Community blog aggregation, commentary, analysis and tying it into a network or publication’s own coverage would seem to be an excellent way to drive more visitor’s to a Web site.

In Seattle, the rags were too slow to get community-driven on their own, so KING5-TV’s Cory Bergman (of Lost Remote fame) took the lead. The Citizen Rain blog aggregates Seattle blogs, essentially creating a forum for citizen-driven content while increasing authority via external link distribution.

In the Bay Area, a rather large victory for Freedom of Information in relation to geospatial data. Dan Gillmor writes:

The California First Amendment Coalition has won a crucial lower-court ruling that Santa Clara County must provide — at cost — its geographic “base map” of real estate boundaries in the county. The county had been saying it would charge tens of thousands of dollars for information collected on behalf of residents, using taxpayer money.

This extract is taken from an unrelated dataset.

[-4.22, 2.97, 7.96], [-4.3, 7.17, 8.11], [-2.92, 1.15, 9.52], [-5.63, 0.91, 9.24], [-11.34, 6.99, 9.39], [-2.83, 3.04, 9.67], [-2.84, 4.9, 9.65], [-5.7, 5.12, 9.62], [-5.69, 1.99, 10.9], [-2.85, 7.97, 11.01], [-1.41, 5.06, 10.94], [-4.28, 5.05, 10.93], [-4.44, 6.92, 10.93], [-4.14, 3.14, 10.96], [-1.24, 6.94, 10.95], [-1.56, 3.13, 11.01], [0.0, 5.15, 12.21], [-2.85, 4.93, 12.21], [-2.85, 3.02, 12.37], [0.0, 7.05, 12.37], [-5.7, 0.9, 12.52], [-2.85, 1.12, 12.52], [-2.85, 6.05, 13.79], [0.0, 4.03, 13.79], [-4.28, 1.01, 13.79], [-1.43, 1.01, 13.79], [-1.58, 2.91, 13.79], [-1.27, 7.16, 13.79], [-4.12, 2.91, 13.79], [-4.43, 7.16, 13.79], [-2.85, 1.12, 15.06], [0.0, 0.9, 15.06], [-5.7, 7.05, 15.22], [-2.85, 3.02, 15.22], [-2.85, 4.93, 15.37], [0.0, 5.15, 15.37], [0.0, 2.02, 16.64], [-2.85, 0.0, 16.64], [-1.43, 5.04, 16.64], [-4.28, 5.04, 16.64], [-4.43, 6.95, 16.64], [-4.12, 3.13, 16.64], [-1.27, 6.95, 16.64], [-1.58, 3.13, 16.64], [-5.7, 5.15, 17.91], [-2.85, 4.93, 17.91], [-2.85, 3.02, 18.07], [-5.7, 7.05, 18.07], [0.0, 0.9, 18.22], [-2.85, 1.12, 18.22], [-2.85, 6.05, 19.49], [-5.7, 4.03, 19.49], [-4.28, 1.01, 19.49], [-1.43, 1.01, 19.49], [-1.58, 2.91, 19.49], [-1.27, 7.16, 19.49], [-4.12, 2.91, 19.49], [-4.43, 7.16, 19.49], [-2.85, 1.12, 20.77], [-5.7, 0.9, 20.77], [-5.7, 7.05, 20.92], [-2.85, 3.02, 20.92], [-2.85, 4.93, 21.07], [-5.7, 5.15, 21.07], [-5.7, 1.97, 22.41], [-2.85, 7.98, 22.28], [-1.41, 5.05, 22.36], [-4.27, 5.04, 22.35], [-4.46, 6.95, 22.37], [-4.14, 3.13, 22.35], [-1.26, 6.92, 22.32], [-1.58, 3.14, 22.31], [-5.69, 5.1, 23.65], [-2.85, 4.92, 23.63], [-2.82, 3.04, 23.7], [-5.68, 6.94, 23.91], [-5.72, 1.08, 24.25], [-2.91, 1.14, 23.78], [-2.72, 6.01, 25.33], [-5.68, 3.98, 25.2], [-4.11, 0.88, 25.11], [-1.49, 0.89, 24.95], [-1.45, 2.71, 25.04], [-1.3, 7.22, 25.06], [-4.05, 2.95, 25.25], [-4.33, 7.17, 25.13], [-2.77, 1.06, 26.4], [-2.63, 3.1, 26.41], [-1.87, 4.69, 26.49], [-7.7, 4.55, 6.7], [-8.39, 3.0, 7.03], [-8.47, 1.2, 6.9], [-8.45, 5.98, 7.9], [-0.22, 4.13, 7.95], [-9.83, 0.89, 8.18], [-7.24, 0.88, 8.32], [-7.19, 2.74, 8.36], [-7.02, 7.2, 8.22], [-9.93, 2.97, 7.96], [-10.0, 7.17, 8.11], [-8.62, 1.15, 9.52], [-11.33, 0.91, 9.24], [-5.64, 6.99, 9.39], [-8.53, 3.04, 9.67], [-8.54, 4.9, 9.65], [-11.4, 5.12, 9.62], [-11.39, 1.99, 10.9], [-8.55, 7.97, 11.01], [-7.11, 5.06, 10.94], [-9.98, 5.05, 10.93], [-10.14, 6.92, 10.93], [-9.84, 3.14, 10.96], [-6.94, 6.94, 10.95], [-7.26, 3.13, 11.01], [-5.7, 5.15, 12.21], [-8.55, 4.93, 12.21], [-8.55, 3.02, 12.37], [-5.7, 7.05, 12.37], [0.0, 0.9, 12.52], [-8.55, 1.12, 12.52], [-8.55, 6.05, 13.79], [-5.7, 4.03, 13.79], [-9.98, 1.01, 13.79], [-7.13, 1.01, 13.79], [-7.28, 2.91, 13.79], [-6.97, 7.16, 13.79], [-9.82, 2.91, 13.79], [-10.13, 7.16, 13.79], [-8.55, 1.12, 15.06], [-5.7, 0.9, 15.06], [0.0, 7.05, 15.22], [-8.55, 3.02, 15.22], [-8.55, 4.93, 15.37], [-5.7, 5.15, 15.37], [-5.7, 2.02, 16.64], [-8.55, 0.0, 16.64], [-7.13, 5.04, 16.64], [-9.98, 5.04, 16.64], [-10.13, 6.95, 16.64], [-9.82, 3.13, 16.64], [-6.97, 6.95, 16.64], [-7.28, 3.13, 16.64], [0.0, 5.15, 17.91], [-8.55, 4.93, 17.91], [-8.55, 3.02, 18.07], [0.0, 7.05, 18.07], [-5.7, 0.9, 18.22], [-8.55, 1.12, 18.22], [-8.55, 6.05, 19.49], [0.0, 4.03, 19.49], [-9.98, 1.01, 19.49], [-7.13, 1.01, 19.49], [-7.28, 2.91, 19.49], [-6.97, 7.16, 19.49], [-9.82, 2.91, 19.49], [-10.13, 7.16, 19.49], [-8.55, 1.12, 20.77], [0.0, 0.9, 20.77], [0.0, 7.05, 20.92], [-8.55, 3.02, 20.92], [-8.55, 4.93, 21.07], [0.0, 5.15, 21.07], [-11.4, 2.03, 22.35], [-8.55, 8.0, 22.3], [-7.13, 5.06, 22.34], [-9.99, 5.05, 22.34], [-10.14, 6.93, 22.32], [-9.82, 3.14, 22.29], [-6.94, 6.95, 22.37], [-7.26, 3.14, 22.35], [-11.4, 5.11, 23.66], [-8.58, 4.94, 23.6], [-8.58, 3.07, 23.68], [-11.37, 6.99, 23.84], [-11.38, 0.86, 23.89], [-8.48, 1.18, 23.81], [-8.62, 5.95, 25.3], [-0.11, 4.18, 25.45], [-9.9, 0.92, 25.0], [-7.29, 0.81, 25.11], [-7.41, 3.22, 25.25], [-7.07, 7.13, 25.1], [-10.0, 2.77, 25.0], [-10.0, 7.22, 25.06], [-8.49, 1.25, 26.41], [-8.82, 3.03, 26.31], [-9.63, 4.58, 26.68], [-9.75, 1.87, 48.51], [-7.07, 1.63, 49.32], [-10.04, 5.47, 46.84], [-11.0, 0.08, 46.76], [-10.02, 1.48, 44.49], [-7.18, 1.47, 44.49], [-10.02, 5.51, 42.19], [-10.98, 0.13, 42.19], [-10.02, 1.48, 39.89], [-7.18, 1.47, 39.89], [-10.02, 5.51, 37.59], [-10.98, 0.13, 37.59], [-10.02, 1.48, 35.3], [-7.18, 1.47, 35.3], [-10.02, 5.51, 33.0], [-10.98, 0.13, 33.0], [-10.25, 1.41, 30.56], [-7.4, 1.26, 30.88], [-9.74, 5.77, 28.49], [-10.95, 0.29, 28.05], [-2.15, 4.56, 48.51], [-10.87, 4.32, 49.32], [-2.44, 0.09, 46.84], [-3.4, 2.77, 46.76], [-2.42, 4.17, 44.49], [-10.98, 4.16, 44.49], [-2.42, 0.13, 42.19], [-3.38, 2.81, 42.19], [-2.42, 4.17, 39.89], [-10.98, 4.16, 39.89], [-2.42, 0.13, 37.59], [-3.38, 2.81, 37.59], [-2.42, 4.17, 35.3], [-10.98, 4.16, 35.3], [-2.42, 0.13, 33.0], [-3.38, 2.81, 33.0], [-2.28, 4.29, 30.86], [-10.87, 4.2, 30.62], [-2.3, 0.35, 28.53], [-3.56, 2.82, 28.89], [-5.95, 7.24, 48.51], [-3.27, 7.01, 49.32], [-6.24, 2.78, 46.84], [-7.2, 5.46, 46.76], [-6.22, 6.85, 44.49], [-3.38, 6.84, 44.49], [-6.22, 2.82, 42.19], [-7.18, 5.5, 42.19], [-6.22, 6.85, 39.89], [-3.38, 6.84, 39.89], [-6.22, 2.82, 37.59], [-7.18, 5.5, 37.59], [-6.22, 6.85, 35.3], [-3.38, 6.84, 35.3], [-6.22, 2.82, 33.0], [-7.18, 5.5, 33.0], [-6.14, 6.77, 30.69], [-3.34, 6.87, 30.68], [-6.29, 3.12, 29.21], [-6.87, 5.64, 28.2]], "largest_force_eV_per_A": 0.055}, "notes_on_the_results": {"warnings": ["MgAl₂O₄'s bare levels, and so the dipole, are those of its partly filled plane, and may be far from a real surface's. So may the line-up, where the crystals hardly bond.", "r²SCAN inverts InSb's bands, at least with spin–orbit coupling, so its shifts are those of its p and s levels at Γ, which were told apart once beforehand. Its edges are less sure for that."]}, "run_times": ["structure search with the learned potential PET-MAD and D3 (256 atoms): 1,000 s on 16 vCPUs (AMD EPYC).", "r²SCAN+rVV10 potentials and edges of a bulk crystal in our DFT code, 2 runs (2 to 14 atoms): 4 to 5 s each on 16 vCPUs (AMD EPYC).", "HSE06 band edges of a bulk crystal in our DFT code, 2 runs (2 to 14 atoms): 6 to 11 s each on 16 vCPUs (AMD EPYC, Intel Xeon).", "r²SCAN+rVV10 relaxation of a slab in our DFT code, 3 runs (60 to 256 atoms): 39 to 549 s each on 16 vCPUs (Intel Xeon).", "r²SCAN+rVV10 single point of a slab in our DFT code, 3 runs (60 to 256 atoms): 35 to 527 s each on 16 vCPUs (AMD EPYC, Intel Xeon)."]}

While the free availability of such public data enables dynamic mapping of UGC it is also important to recognize how crucial it is that this data remains publicly accessible. In the UK, for example, there are considerable efforts lobbying for access to such data, including The Open Geodata Manifesto and Free Our Data.

Also, Charlie Szymanski and Maurice Tamman’s (of the Sarasota Herald-Tribune) excellent IbisEye is relaunched for the ’07 Hurricane season and it’s smoother and more user-friendly than before. (h/t Lucas).